Kowloon
If you’re looking for nostalgic Hong Kong — the gritty, neon-lit street-food markets of post-war photograhs, or perhaps the saturated cityscapes of 1990s Hong Kong as envisioned by Wong Kar-wai — Kowloon is where you’ll find it (or remnants of it, at least).
Historically the scruffier, grubbier, more authentically Chinese counterpart to Hong Kong Island’s slick, Westernized modernity, Kowloon has changed much in the past few decades. Gone is the insane stack of makeshift apartments known as Kowloon Walled City, and gone are many of its blinking neon signs. But Kowloon’s ramshackle, rough-and-ready spirit still lives between the swanky sky bars, boutique department stores and luxury hotels.

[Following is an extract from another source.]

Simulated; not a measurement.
{"formula": "NaPaAs2", "space_group": "R-3m", "property": "refractive index and optical absorption", "method": {"name": "r²SCAN+rVV10 by independent particles, moved to HSE06's gap, without excitons, local fields, phonons or spin–orbit coupling", "program": "dft", "known_error": "In our tests on 54 crystals with direct gaps over 1.2 eV, it missed the refractive index measured below the gap by 3% on average, while Abbe numbers were about a quarter too high, and absorption near the edge was often only half the measured."}, "notes": ["If p, d or f levels of Pa form a band edge, spin–orbit coupling mixes them, which can brighten a weak or forbidden transition, though not one that parity forbids. r²SCAN+rVV10 misplaces the f levels of Pa, so the transitions from or to them are unreliable.", "The onsets share the error of HSE06's gap. In our three tests on gaps that end in an empty f level, HSE06 without spin–orbit coupling lay 0 to 1.1 eV above the measured optical gap.", "Coordinates of k are in the reciprocal axes of the conventional cell.", "The remaining notes are on the crystal's structure and ground state.", "Few compounds of Pa have been made, so a missing competing phase is likelier than usual.", "The gap in r²SCAN+rVV10 is typically 20 to 30% too narrow, by our tests."], "caution": "Some of these results are doubtful; see the notes after them.", "values": {"refractive_index_at_long_wavelengths": 3.32, "electronic_permittivity": 11.0, "refractive_index_at_589_nm": 5.28, "refractive_index_at_589_nm_by_polarisation": {"across c": 5.97, "along c": 3.54}, "birefringence_at_long_wavelengths": 0.629, "birefringence_at_589_nm": 2.432, "abbe_number": null, "onset_of_direct_absorption_at_1_per_μm_eV": 1.87, "onset_above_band_gap_eV": 0.1, "onset_of_direct_absorption_at_10_per_μm_eV": 1.96, "direct_absorption_at_589_nm_per_μm": 25, "efficiency_of_an_ideal_solar_cell_0.5_μm_thick_by_direct_absorption_percent": 23.9}, "structure": {"cell": {"a": 4.218, "c": 20.067}, "sites": [["Na", "3a", 0, 0, 0], ["Pa", "3b", 0, 0, 0.5], ["As", "6c", 0, 0, 0.2391]], "relaxed_in": "r²SCAN+rVV10", "starting_structure": "a calculated one from the Alexandria database"}, "ground_state": {"method": "r²SCAN+rVV10", "program": "dft", "energy_above_hull_meV_per_atom": 0, "magnetic_order": "none"}, "notes_on_the_results": {"notes": ["Every transition is moved up by 0.59 eV, which makes the least direct gap 1.87 eV, as in HSE06. The band gap in HSE06 is 1.78 eV, and without phonons nothing is absorbed between the two.", "The transition across r²SCAN+rVV10's least direct gap, at a point near k = (0.03, 0.27, 0.84), is weak: its Kane energy 2|p|²/m is 0.14 eV, as a mean over polarisations (0.01 across c and 0.41 along c). No transition at that point up to 3.0 eV higher has a mean Kane energy of 1 eV. But absorption is strong just above that gap, so the transition across the least direct gap doesn't describe the edge.", "Up to 9 eV, the mean ε₂, smoothed by 0.1 eV, has 5 peaks, of which the lowest in energy and the most prominent are 18 at 2.3 eV, 14 at 3.5 eV, 9.9 at 5.7 eV and 8.4 at 6.8 eV.", "Light of 589 nm lies above the direct gap, so the index there is the real part of a complex one, which we haven't tested and which can change fast with the wavelength. The mean index doesn't rise from 656 nm to 486, where it is 4.71 and 3.42, so it has no Abbe number.", "Sunlight (AM1.5G) offers 20.2 mA/cm² above the band gap of 1.78 eV, of which a film 500 nm thick on a mirror, with no reflection at its front, absorbs 17.6 by direct transitions. With only the radiative loss of a perfect absorber with that gap, a film's efficiency would be 23.9%.", "Spin–orbit coupling, which is left out, narrows the least direct gap by 0.07 eV, and may move the onsets by as much."]}, "run_times": {"this_property": ["HSE06 single point with band energies (4 atoms, 196 k-points, bands at 9 k-points): 61 s on 16 vCPUs (AMD EPYC).", "r²SCAN+rVV10 single point with independent-particle optics (4 atoms, 196 k-points, 58 bands, k·p interpolation between the k-points): 22 s on 4 vCPUs (AMD EPYC).", "r²SCAN+rVV10 single point with independent-particle optics (4 atoms, 196 k-points, 1 k-point for the optics, 19 empty bands): 10 s on 4 vCPUs (AMD EPYC).", "Together these used 18 vCPU-minutes."]}}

Head to markets filled with fragrant flowers and twittering birds and you’ll still find craftsmen making bamboo cages; stop in at at Wong Tai Sin Temple and you’ll find worshipers consulting fortune-tellers as incense billows through the courtyards. Streetside karaoke parties compete with Cantonese opera singers on the fringes of the Temple Street Night Market, while electronics stallholders in Apliu Street’s flog everything from high-tech drones to kettle leads. Throughout all of this, street-food hawkers sell the same delicious fish balls, fried tofu and dim sum as they have for generations (now complete with Michelin stars).
Nathan Road is the main artery of Kowloon, and the epicenter of all its activities. Pockets of a seedier past persist in corners like Chungking Mansions — once likened by The Economist to the Mos Eisley Cantina — but for the most part it’s good clean fun, from ship-shaped shopping centers to Victorian police-stations-turned-heritage-centers. Whatever you do, don’t leave without sipping a cocktail (or mocktail) at the top of one of Kowloon’s famous sky bars.